Like many startup founders, I opted for a fundraising tour around Silicon Valley. As a graduate of the 500 Startups accelerator program and with one-third of the nation’s dispensaries already on our platform, my co-founders and I had no problem securing meetings. The challenge was actually securing the fundraising. We were growing quickly, and had very strong metrics for a software business (low churn, good payback period on new customer acquisition, and a large amount of inbound leads every month). The underlying issue was the industry Baker was designed to serve: cannabis.
Baker isn’t alone in this challenge. The barriers to fundraising in the cannabis industry are high. In addition whatever stigma cannabis carries for individual VCs, the cannabis industry at large can also pose conflicts of interest. Most VC firms have vice or morality clauses with their limited partners (LP’s), which restrict what types of entities their partners can invest in (think pornography, gambling or alcohol). The fact that many LP’s are established entities like universities or pension funds for public employee unions makes it even harder to raise money for funds with fewer restrictions.
Related: Fund-raising in Cannabis, Initially Slow, Is Going Higher and Higher
Morality clauses are one major limitation, but the other is everyone’s favorite R word: regulation. Cannabis is still classified by the Federal government as a Schedule 1 narcotic meaning, in theory, the DEA could shut down every cannabis company in the United States tomorrow. While that is very unlikely to happen (in fact, the pending STATES Act is designed to ensure it doesn’t), investors are risk-averse. Meanwhile, burdensome and perpetually evolving regulations in states where cannabis is legal mean the industry has yet to become the profitable powerhouse many are predicting. Additional public interference, like Proposition D that passed in San Francisco, puts an additional city tax on cannabis businesses. This all adds up to an environment that is less-than-attractive to traditional investors.
And yet — we had no trouble securing meetings from every big name VC firm that tech startups dream about one day pitching. Investors knew we were in the cannabis industry (we didn’t surprise them), and despite knowing they couldn’t invest, they took the meetings out of curiosity. We welcome their interest, but their failure to write checks is what will continue to hold the industry back.

EXERCISE INSTRUCTIONS -
1. Decide whether each statement agrees with the text on cannabis fundraising. Reply yes or no to each and quote the words that settle it.
(a) Baker's founders struggled to get meetings with investors.
(b) Most VC firms have agreements that limit what their partners can invest in.
(c) The text considers it very likely that the DEA will shut down every cannabis company.
2. Using the text on cannabis fundraising, explain in one or two sentences why the DEA could, in theory, shut down every cannabis company in the United States.
3. Answer these from the text on cannabis fundraising, giving a short reply to each.
(a) Which accelerator program did the writer graduate from?
(b) In which city did Proposition D pass?
(c) What led investors to take the meetings even though they knew they couldn't invest?

EXTRACTED MATERIAL -
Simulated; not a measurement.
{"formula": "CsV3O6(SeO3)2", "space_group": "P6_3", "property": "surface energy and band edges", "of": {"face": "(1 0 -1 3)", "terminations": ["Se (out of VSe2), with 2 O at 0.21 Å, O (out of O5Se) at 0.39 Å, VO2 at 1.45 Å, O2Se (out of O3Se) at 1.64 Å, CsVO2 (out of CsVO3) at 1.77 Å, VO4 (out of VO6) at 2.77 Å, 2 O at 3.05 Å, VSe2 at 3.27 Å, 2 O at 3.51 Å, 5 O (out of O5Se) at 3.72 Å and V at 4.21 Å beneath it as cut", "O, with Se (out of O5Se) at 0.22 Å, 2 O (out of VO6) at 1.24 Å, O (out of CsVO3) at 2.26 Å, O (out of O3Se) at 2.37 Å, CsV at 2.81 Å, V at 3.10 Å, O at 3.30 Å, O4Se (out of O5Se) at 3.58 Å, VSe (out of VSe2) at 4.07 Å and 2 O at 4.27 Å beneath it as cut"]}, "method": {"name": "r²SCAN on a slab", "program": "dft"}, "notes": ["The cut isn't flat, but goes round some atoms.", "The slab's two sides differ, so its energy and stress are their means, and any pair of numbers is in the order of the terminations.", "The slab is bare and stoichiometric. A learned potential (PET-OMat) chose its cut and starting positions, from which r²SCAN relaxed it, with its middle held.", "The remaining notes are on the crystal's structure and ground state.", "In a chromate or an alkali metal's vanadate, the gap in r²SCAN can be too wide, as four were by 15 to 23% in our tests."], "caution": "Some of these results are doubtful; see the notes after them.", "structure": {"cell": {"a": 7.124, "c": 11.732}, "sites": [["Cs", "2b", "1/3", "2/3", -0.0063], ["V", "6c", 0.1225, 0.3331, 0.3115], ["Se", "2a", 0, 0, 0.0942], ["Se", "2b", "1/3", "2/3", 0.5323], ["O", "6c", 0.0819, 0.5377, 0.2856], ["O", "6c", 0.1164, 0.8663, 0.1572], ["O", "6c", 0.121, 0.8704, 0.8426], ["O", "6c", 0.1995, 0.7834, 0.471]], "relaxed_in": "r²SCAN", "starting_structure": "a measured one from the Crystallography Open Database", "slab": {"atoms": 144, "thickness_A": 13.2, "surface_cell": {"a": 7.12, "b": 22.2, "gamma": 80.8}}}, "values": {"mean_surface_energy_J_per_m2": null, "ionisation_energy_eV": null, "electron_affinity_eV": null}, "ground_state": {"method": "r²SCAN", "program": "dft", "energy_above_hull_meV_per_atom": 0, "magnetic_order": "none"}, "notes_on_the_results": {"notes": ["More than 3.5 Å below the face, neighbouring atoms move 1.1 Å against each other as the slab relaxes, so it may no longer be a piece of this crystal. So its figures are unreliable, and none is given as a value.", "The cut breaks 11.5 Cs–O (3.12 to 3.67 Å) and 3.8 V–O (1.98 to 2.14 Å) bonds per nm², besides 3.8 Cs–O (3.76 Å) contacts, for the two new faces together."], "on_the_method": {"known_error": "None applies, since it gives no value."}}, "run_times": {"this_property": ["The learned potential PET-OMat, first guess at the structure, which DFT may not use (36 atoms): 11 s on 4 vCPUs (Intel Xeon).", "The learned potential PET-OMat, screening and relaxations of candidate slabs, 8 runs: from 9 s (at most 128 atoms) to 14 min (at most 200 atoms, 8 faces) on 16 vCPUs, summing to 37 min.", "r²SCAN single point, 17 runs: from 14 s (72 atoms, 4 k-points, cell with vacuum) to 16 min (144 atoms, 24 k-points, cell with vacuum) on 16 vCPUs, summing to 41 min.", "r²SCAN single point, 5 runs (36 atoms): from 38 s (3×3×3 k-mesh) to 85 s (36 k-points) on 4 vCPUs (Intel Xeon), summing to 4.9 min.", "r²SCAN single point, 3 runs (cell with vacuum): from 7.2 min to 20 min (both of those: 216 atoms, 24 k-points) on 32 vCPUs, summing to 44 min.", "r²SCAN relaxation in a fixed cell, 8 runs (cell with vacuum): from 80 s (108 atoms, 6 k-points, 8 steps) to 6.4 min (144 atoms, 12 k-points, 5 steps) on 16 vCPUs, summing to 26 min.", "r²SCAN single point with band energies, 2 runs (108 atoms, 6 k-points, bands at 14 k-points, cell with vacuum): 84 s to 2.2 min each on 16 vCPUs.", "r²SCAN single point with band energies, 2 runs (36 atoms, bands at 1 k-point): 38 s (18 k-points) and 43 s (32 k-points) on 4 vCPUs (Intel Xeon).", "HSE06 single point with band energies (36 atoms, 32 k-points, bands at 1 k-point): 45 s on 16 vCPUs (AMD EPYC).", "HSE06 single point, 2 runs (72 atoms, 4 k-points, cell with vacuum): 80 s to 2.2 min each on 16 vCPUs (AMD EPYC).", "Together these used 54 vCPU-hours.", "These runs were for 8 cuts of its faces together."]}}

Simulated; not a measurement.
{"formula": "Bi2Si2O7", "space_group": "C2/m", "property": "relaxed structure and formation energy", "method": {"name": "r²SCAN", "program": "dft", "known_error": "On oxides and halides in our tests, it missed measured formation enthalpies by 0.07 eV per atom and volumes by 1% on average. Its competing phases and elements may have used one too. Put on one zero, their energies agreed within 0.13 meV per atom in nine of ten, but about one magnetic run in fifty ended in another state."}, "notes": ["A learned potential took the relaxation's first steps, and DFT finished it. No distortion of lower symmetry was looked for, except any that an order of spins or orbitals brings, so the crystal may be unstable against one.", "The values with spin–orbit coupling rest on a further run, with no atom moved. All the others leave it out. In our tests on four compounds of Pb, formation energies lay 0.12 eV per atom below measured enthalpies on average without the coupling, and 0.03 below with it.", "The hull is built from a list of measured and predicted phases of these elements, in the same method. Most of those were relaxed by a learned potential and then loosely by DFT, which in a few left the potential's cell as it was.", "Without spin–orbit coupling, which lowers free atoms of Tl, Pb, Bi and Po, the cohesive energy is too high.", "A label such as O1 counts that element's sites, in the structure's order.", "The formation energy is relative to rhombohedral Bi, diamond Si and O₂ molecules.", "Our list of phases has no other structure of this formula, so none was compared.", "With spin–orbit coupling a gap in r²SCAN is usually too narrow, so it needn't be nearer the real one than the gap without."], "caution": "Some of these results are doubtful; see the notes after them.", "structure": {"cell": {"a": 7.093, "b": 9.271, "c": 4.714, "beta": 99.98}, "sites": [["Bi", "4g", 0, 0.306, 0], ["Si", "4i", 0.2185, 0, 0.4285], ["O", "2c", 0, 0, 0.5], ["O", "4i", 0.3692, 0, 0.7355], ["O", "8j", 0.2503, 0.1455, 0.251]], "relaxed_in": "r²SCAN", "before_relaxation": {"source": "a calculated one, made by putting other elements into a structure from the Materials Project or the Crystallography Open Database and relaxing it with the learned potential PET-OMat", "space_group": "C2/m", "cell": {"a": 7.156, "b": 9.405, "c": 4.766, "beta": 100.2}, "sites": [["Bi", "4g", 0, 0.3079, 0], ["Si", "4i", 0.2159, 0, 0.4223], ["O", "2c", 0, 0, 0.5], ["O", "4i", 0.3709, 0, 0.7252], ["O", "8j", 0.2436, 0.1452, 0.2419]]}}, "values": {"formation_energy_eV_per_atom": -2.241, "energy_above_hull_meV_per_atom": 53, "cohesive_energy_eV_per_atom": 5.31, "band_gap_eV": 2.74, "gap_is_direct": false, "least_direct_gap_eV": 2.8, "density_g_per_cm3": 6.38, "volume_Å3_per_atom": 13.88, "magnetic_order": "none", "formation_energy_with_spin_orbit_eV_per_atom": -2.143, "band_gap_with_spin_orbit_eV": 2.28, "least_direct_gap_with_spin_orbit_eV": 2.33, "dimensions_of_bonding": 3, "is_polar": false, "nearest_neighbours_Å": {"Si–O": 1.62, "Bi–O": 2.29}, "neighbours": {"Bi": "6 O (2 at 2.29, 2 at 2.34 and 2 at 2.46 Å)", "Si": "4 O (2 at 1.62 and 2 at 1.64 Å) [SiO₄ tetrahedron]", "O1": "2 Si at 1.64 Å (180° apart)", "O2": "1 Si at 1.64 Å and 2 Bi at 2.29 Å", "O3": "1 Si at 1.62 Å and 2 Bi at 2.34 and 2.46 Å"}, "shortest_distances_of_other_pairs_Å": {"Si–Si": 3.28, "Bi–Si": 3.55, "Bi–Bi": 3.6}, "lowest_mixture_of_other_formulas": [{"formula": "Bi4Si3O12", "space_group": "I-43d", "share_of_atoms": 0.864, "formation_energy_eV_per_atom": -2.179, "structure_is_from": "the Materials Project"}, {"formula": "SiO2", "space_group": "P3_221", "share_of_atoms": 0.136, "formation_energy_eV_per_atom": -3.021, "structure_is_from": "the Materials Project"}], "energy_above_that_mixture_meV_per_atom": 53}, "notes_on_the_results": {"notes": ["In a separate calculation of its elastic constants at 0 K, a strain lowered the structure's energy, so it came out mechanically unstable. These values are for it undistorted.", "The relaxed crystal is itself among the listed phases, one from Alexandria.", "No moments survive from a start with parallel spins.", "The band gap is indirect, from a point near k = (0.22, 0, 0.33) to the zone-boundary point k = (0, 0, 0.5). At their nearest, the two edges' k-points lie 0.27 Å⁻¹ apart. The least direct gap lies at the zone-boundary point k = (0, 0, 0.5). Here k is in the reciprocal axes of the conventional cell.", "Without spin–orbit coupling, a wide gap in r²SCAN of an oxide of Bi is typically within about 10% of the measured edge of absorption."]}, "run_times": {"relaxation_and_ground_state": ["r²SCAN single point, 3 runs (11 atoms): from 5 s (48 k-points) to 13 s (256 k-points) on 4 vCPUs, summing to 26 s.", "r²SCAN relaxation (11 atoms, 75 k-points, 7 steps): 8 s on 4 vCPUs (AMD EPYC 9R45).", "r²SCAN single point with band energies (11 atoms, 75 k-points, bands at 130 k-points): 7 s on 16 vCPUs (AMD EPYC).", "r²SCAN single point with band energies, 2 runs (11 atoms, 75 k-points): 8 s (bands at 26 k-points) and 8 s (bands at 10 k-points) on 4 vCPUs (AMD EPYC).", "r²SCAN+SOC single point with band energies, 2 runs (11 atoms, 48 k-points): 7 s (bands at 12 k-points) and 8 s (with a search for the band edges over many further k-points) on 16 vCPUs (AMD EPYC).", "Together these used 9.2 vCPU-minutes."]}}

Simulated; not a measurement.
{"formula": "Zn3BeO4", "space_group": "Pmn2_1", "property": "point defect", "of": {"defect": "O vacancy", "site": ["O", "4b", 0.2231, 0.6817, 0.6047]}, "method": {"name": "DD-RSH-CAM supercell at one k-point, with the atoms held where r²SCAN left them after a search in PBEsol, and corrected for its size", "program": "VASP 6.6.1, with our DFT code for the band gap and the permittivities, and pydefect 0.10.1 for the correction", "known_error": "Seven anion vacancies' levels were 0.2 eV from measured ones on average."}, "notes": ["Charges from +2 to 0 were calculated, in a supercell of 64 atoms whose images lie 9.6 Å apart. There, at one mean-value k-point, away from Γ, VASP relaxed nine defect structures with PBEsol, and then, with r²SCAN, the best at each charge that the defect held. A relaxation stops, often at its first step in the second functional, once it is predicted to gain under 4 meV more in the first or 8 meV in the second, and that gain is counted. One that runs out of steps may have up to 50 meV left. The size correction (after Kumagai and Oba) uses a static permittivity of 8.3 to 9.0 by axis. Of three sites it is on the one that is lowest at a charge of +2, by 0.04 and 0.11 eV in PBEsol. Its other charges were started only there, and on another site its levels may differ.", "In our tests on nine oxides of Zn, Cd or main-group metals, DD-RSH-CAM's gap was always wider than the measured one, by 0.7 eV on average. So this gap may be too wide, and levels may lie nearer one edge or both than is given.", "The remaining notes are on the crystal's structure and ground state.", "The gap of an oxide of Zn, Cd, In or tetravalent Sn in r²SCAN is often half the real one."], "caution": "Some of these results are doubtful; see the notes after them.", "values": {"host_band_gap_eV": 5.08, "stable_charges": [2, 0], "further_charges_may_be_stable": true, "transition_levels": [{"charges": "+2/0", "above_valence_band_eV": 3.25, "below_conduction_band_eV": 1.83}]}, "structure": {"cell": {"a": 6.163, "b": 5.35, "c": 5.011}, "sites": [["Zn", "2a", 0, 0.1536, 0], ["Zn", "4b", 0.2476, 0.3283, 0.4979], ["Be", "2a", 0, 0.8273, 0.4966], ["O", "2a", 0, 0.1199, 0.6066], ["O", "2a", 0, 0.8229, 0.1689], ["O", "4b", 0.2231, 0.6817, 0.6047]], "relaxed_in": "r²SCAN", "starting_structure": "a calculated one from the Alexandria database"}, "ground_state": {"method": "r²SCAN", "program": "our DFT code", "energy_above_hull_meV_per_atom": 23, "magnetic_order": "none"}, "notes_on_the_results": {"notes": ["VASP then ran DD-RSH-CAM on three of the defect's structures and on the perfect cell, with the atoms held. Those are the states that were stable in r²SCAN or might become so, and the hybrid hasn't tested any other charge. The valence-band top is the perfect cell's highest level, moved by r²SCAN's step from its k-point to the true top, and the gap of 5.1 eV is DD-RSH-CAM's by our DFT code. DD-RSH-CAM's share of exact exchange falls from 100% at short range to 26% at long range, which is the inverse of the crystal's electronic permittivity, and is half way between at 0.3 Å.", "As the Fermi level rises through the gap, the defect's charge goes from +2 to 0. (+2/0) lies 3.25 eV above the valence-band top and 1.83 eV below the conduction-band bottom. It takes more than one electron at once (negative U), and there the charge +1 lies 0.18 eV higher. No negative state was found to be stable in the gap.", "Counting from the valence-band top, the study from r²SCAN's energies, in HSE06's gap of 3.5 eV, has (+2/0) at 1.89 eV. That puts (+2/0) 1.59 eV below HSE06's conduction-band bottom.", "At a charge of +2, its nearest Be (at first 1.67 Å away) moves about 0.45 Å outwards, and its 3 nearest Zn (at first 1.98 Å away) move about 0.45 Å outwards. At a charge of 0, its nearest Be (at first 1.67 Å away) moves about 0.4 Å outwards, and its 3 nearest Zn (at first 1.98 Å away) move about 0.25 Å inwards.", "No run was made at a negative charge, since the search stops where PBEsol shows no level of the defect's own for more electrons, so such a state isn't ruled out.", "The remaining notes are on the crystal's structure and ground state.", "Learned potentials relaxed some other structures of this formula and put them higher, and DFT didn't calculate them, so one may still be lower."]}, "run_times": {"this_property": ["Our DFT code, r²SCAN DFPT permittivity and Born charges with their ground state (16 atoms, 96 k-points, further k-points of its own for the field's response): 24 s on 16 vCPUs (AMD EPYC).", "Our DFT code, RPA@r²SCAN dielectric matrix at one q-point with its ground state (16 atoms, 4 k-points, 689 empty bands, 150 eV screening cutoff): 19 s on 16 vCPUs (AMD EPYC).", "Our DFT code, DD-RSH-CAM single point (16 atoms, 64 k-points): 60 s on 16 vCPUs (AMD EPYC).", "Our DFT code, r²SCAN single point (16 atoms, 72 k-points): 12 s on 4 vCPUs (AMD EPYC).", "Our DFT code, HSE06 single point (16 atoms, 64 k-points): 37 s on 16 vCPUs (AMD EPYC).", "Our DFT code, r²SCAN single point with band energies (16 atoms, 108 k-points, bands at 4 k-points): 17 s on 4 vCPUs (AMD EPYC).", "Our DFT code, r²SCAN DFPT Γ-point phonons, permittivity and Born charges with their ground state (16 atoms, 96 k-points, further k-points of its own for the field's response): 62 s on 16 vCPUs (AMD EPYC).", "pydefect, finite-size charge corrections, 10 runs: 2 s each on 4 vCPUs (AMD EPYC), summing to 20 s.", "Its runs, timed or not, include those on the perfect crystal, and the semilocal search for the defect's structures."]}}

WRITTEN ANSWERS -
1.
(a) No: "my co-founders and I had no problem securing meetings".
(b) Yes: "Most VC firms have vice or morality clauses with their limited partners (LP’s), which restrict what types of entities their partners can invest in".
(c) No: "that is very unlikely to happen".

2. The Federal government still classifies cannabis as a Schedule 1 narcotic. In theory, that classification means the DEA could shut all of these companies down.

3.
(a) 500 Startups
(b) San Francisco
(c) Curiosity